PASSAGE TO READ Start Marker

Referring now to FIG. 1 a body 11 of semiconductive material such as silicon is shown. This body 11 has had formed therein a transistor device indicated generally at 12 and having collector 13, base 14, and emitter 15 contacts on the surface of the body. The body 11 may be a portion of a larger wafer of silicon and will represent one of a large number of discrete transistor devices which can be formed simultaneously in the wafer. The body 11 may also be a portion fo an integrated circuit device wherein several transistors or other active or passive microelectronic devices are formed simultaneously in each of many similar portions of a wafer. In an integrated circuit these other devices might be connected to the transistor shown here by a thin metallization pattern and would have their own contacts as needed. For the purpose of illustrating the procedures of this invention, it is only necessary to show the treatment of one such electronic device, and it is not important whether it be a discrete device as shown or a part of an integrated circuit. It will be understood by those skilled in the art that similar discrete devices as well as all manners of integrated circuits may be processed using the methods claimed herein to provide contacts for direct bonding to packaging units.

PASSAGE TO READ End Marker

PROBLEM DESCRIPTION:
Decide whether each statement below agrees with the text on the semiconductive body 11, answering yes or no and quoting the words that settle it.
1. The collector, base and emitter contacts are located on the surface of the body.
2. In an integrated circuit, the other devices would never have contacts of their own.
3. To illustrate the procedures of the invention, the treatment of several electronic devices must be shown.

RAW DATA Start Marker

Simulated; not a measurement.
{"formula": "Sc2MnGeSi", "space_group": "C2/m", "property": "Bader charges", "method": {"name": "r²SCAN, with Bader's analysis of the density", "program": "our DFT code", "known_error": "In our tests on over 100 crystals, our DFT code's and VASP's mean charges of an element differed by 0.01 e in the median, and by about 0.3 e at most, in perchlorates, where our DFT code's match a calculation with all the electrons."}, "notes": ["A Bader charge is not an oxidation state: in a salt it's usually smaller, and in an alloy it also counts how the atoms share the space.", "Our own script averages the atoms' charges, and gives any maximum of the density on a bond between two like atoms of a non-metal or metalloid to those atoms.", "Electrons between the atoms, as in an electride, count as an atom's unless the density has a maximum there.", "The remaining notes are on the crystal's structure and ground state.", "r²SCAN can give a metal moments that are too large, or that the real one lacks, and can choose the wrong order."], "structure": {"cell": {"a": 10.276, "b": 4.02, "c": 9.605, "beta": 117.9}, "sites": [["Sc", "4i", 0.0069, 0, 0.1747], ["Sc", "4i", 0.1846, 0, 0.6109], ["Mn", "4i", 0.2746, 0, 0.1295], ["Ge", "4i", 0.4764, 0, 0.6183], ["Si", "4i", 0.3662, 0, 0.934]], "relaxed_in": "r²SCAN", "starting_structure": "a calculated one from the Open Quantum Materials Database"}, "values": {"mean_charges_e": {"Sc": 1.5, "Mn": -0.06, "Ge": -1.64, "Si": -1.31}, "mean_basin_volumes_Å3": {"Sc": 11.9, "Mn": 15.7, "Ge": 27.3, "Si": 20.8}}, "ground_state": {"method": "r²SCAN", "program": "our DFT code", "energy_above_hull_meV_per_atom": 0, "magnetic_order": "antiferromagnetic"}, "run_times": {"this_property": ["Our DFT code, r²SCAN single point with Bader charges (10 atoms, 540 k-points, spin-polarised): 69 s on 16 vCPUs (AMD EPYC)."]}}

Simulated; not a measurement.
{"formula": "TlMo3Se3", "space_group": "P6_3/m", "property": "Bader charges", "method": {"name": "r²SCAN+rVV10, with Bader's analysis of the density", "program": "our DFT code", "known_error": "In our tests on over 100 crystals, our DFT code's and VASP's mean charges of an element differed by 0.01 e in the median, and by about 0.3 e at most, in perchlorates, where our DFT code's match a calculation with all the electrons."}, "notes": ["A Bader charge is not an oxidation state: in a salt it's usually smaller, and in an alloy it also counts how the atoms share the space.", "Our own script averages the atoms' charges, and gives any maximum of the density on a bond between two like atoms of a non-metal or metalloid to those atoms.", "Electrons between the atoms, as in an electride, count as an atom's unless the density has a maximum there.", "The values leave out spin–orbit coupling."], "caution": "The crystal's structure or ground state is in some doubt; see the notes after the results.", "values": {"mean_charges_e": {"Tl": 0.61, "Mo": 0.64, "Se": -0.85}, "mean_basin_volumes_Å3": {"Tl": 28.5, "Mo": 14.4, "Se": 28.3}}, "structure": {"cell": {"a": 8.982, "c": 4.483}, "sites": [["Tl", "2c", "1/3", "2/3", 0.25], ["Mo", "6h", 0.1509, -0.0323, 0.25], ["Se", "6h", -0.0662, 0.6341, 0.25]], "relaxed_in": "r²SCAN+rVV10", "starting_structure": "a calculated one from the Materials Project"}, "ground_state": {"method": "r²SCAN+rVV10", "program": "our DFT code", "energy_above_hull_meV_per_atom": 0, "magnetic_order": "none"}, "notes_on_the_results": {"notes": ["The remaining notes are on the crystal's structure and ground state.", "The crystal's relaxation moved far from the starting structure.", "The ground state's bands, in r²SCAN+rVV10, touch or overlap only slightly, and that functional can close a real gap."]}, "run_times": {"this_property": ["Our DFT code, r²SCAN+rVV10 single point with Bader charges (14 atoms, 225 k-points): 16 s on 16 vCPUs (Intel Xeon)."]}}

RAW DATA End Marker

SOLUTION TO THIS PROBLEM:
1. Yes: "having collector 13, base 14, and emitter 15 contacts on the surface of the body".
2. No: "would have their own contacts as needed".
3. No: "it is only necessary to show the treatment of one such electronic device".